On appeal, the Superior Court ultimately held that the Trustee of a union employee benefit fund had standing to file a mechanics’ lien claim against the property of a developer in order to recoup unpaid benefit contributions by their employer owed to the Union. The Court held that the Union’s employees were subcontractors pursuant to the CBA. The Court reasoned that since the Trustee “stood in the shoes” of the union members, the Trustee could be considered a subcontractor under the mechanics’ Lien Law. The Court stated:
“Although a strict compliance standard may be used to determine certain issues of notice and/or service, a liberal construction of the definition of “subcontractor” is necessary to effectuate the Mechanics’ Lien Law’s remedial purpose of protecting prepayment of labor and materials. 1 Pa. C.S. 1928(c) requires a liberal interpretation, and also the notice and service requirements of the Mechanics’ Lien Law pertain to the creation and perfection of a lien claim (procedural requirements), while the definition of “subcontractor” relates to the substantive scope of the statute. If the Mechanics’ Lien Law is to be construed to advance its remedial purpose, the scope of the statute’s protection should receive a liberal interpretation, especially when it involves defining the class of available lien claimants.” (emphasis added).
The Superior Court has therefore, for the first time, declared that the Mechanics’ Lien Law is a remedial statute that should be liberally construed to protect payments for labor and materials, while still holding that the procedural aspects of the law will still be strictly construed.

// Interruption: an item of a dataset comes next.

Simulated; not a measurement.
{"formula": "Ti2PdC", "space_group": "P6_3/mmc", "property": "surface energy and work function", "of": {"face": "(1 0 -1 1)", "terminations": ["Ti, with C at 1.09 Å beneath it as cut", "Pd, with Ti at 0.45 Å and C at 1.07 Å beneath it as cut"]}, "method": {"name": "r²SCAN on a slab", "program": "dft", "known_error": "In our r²SCAN tests, work functions were 0.2 eV too low on average and up to 0.7 (37 faces of 16 crystals), and five elements' mean surface energies within 21% of measurement; compounds' are untested."}, "notes": ["The surface stress is rough: in our test on one face of a metal, it went from 0.8 to 1.9 N/m with the mesh and the thickness.", "The cut isn't flat, but goes round some atoms.", "The cut breaks 29.4 Ti–Ti (2.96 to 3.02 Å), 12.3 Ti–Pd (2.74 Å), 9.8 Pd–Pd (3.02 Å) and 9.8 Ti–C (2.11 Å) bonds per nm², for the two new faces together.", "The slab's two sides differ, so its energy and stress are their means, and any pair of numbers is in the order of the terminations.", "The slab is bare and stoichiometric. A learned potential (PET-OMat) chose its cut and starting positions, from which r²SCAN relaxed it, with its middle held. A reconstruction may have been missed, and no other thickness was tried."], "structure": {"cell": {"a": 3.018, "c": 13.258}, "sites": [["Ti", "4f", "1/3", "2/3", 0.5901], ["Pd", "2c", "1/3", "2/3", 0.25], ["C", "2a", 0, 0, 0]], "relaxed_in": "r²SCAN", "starting_structure": "a calculated one, made by putting other elements into a structure from the Materials Project or the Crystallography Open Database and relaxing it with the learned potential PET-OMat", "slab": {"atoms": 40, "thickness_A": 12.8, "surface_cell": {"a": 3.02, "b": 13.6, "gamma": 83.6}}}, "values": {"mean_surface_energy_J_per_m2": 2.06, "work_function_eV": [3.51, 4.19], "mean_tensile_surface_stress_averaged_over_directions_N_per_m": 1.1, "outer_atoms_move_out_from_slab_middle_A": [{"Ti": -0.26}, {"Pd": -0.3}]}, "ground_state": {"method": "r²SCAN", "program": "dft", "energy_above_hull_meV_per_atom": 46, "magnetic_order": "none"}, "run_times": {"this_property": ["The learned potential PET-OMat, first guess at the structure, which DFT may not use (8 atoms): 11 s on 4 vCPUs (AMD EPYC).", "The learned potential PET-OMat, screening and relaxations of candidate slabs, 3 runs (at most 112 atoms): from 65 s (1 face) to 4.0 min (13 faces) on 16 vCPUs (AMD EPYC), summing to 7.2 min.", "r²SCAN relaxation in a fixed cell (8 atoms, 144 k-points, cell with vacuum, 4 steps): 21 s on 4 vCPUs (Intel Xeon 6975P-C).", "r²SCAN relaxation in a fixed cell, 2 runs (36 k-points, cell with vacuum): 47 s (32 atoms, 4 steps) and 3.1 min (40 atoms, 5 steps) on 16 vCPUs (Intel Xeon).", "r²SCAN single point, 4 runs (8 atoms): from 13 s (324 k-points, cell with vacuum) to 2.9 min (1,872 k-points) on 4 vCPUs, summing to 5.5 min.", "r²SCAN single point, 2 runs (cell with vacuum): 62 s (32 atoms, 90 k-points) and 3.3 min (40 atoms, 72 k-points) on 16 vCPUs (Intel Xeon).", "Together these used 4.5 vCPU-hours.", "These runs were for 3 cuts of its faces together."]}}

In doing so, the Court found that the relationship between contractor Pustelak and the Union created an implied contract by the Union to perform labor on Scott’s property pursuant to the CBA, thus making the Union a “subcontractor.” Because the CBA included the trust agreement to fund benefits, the Court reasoned that the Trustee of the benefit plan had standing to assert the claim for payment on behalf of the workers.

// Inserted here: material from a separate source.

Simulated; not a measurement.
{"formula": "ZnMn2O4", "space_group": "I4_1/amd", "property": "the optical frequencies, with the atoms that move in each", "method": {"name": "lattice dynamics at Γ, starting from the crystal as relaxed in vdW-DF2", "program": "VASP 6.6.1", "run_in": "vdW-DF2", "as_run": ["VASP calculated the vibrations at Γ from displacements in vdW-DF2, for the relaxed crystal, in its magnetic order and averaged over that order's domains."], "in_general": "The harmonic frequencies at the zone centre of the primitive cell are calculated in the ground state's own method and magnetic order, for a metal or an insulator. They leave out the longitudinal shift, anharmonicity and the rest of the zone, so they can't show that a crystal is stable. Against 15 or more crystals' measurements, r²SCAN's and HSE06's highest frequency was typically 2 or 3% off, more if soft. Our DFT code gives the force constants, or VASP the forces on displaced atoms, from which our own scripts take them. The scripts impose the crystal's symmetry and the acoustic sum rule, and find the modes."}, "notes": ["VASP calculated the vibrations at Γ from displacements in vdW-DF2, for the relaxed crystal, in its magnetic order and averaged over that order's domains."], "structure": {"origin_choice": 2, "cell": {"a": 5.835, "c": 9.615}, "sites": [["Zn", "4a", 0, 0.75, 0.125], ["Mn", "8d", 0, 0, 0.5], ["O", "16h", 0, 0.0266, 0.2536]], "relaxed_in": "vdW-DF2", "starting_structure": "a measured one from the Crystallography Open Database"}, "values": {"lowest_optical_vibration_at_Γ_in_cm⁻¹": 116, "highest_vibration_at_Γ_without_the_longitudinal_shift_in_cm⁻¹": 615}, "notes_on_the_results": {"notes": ["Optical vibrations at Γ in cm⁻¹, each with the element that has the largest share of its kinetic energy: 116 (×2, 81% Mn), 141 (×2, 59% Mn), 148 (52% Zn), 151 (82% Zn), 157 (×2, 90% Zn), 167 (94% Mn), 209 (87% Mn), 212 (×2, 51% O), 239 (73% O), 250 (93% Mn), 254 (×2, 93% O), 271 (100% O), 306 (83% O), 315 (×2, 65% O), 340 (70% Mn), 346 (55% Mn), 365 (100% O), 379 (100% O), 406 (62% O), 431 (87% O), 437 (×2, 97% O), 450 (×2, 67% O), 481 (93% O), 539 (×2, 100% O), 550 (×2, 70% O), 552 (80% O), 579 (99% O), 606 (87% O), 615 (100% O). In a polar crystal these are the transverse frequencies.", "Each element's frequency in cm⁻¹, if one of its atoms moved in every primitive cell, all in step, with the other atoms held, as a root mean square over sites and directions: Zn 178, Mn 278 and O 422. The root mean square of all the frequencies at Γ, with the three acoustic ones as zero, is 358 cm⁻¹."]}, "run_times": {"this_calculation": ["VASP, vdW-DF2 forces in one displaced cell for Γ phonons, 11 runs (14 atoms, 128 k-points, spin-polarised): 5.2 to 10 min each on 16 vCPUs, summing to 87 min."]}}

The Superior Court’s decision in Bricklayers certainly expanded the scope of the Mechanics’ Lien Law and jettisoned the “strict compliance” construction that had previously been prevalent in determining issues presented under the law. Judges Olson and Gantman filed dissenting opinions, both finding the majority opinion contrary to the intent of the Mechanics’ Lien Law. We expect that the Pennsylvania Supreme Court will issue an Opinion on this appeal in the near future.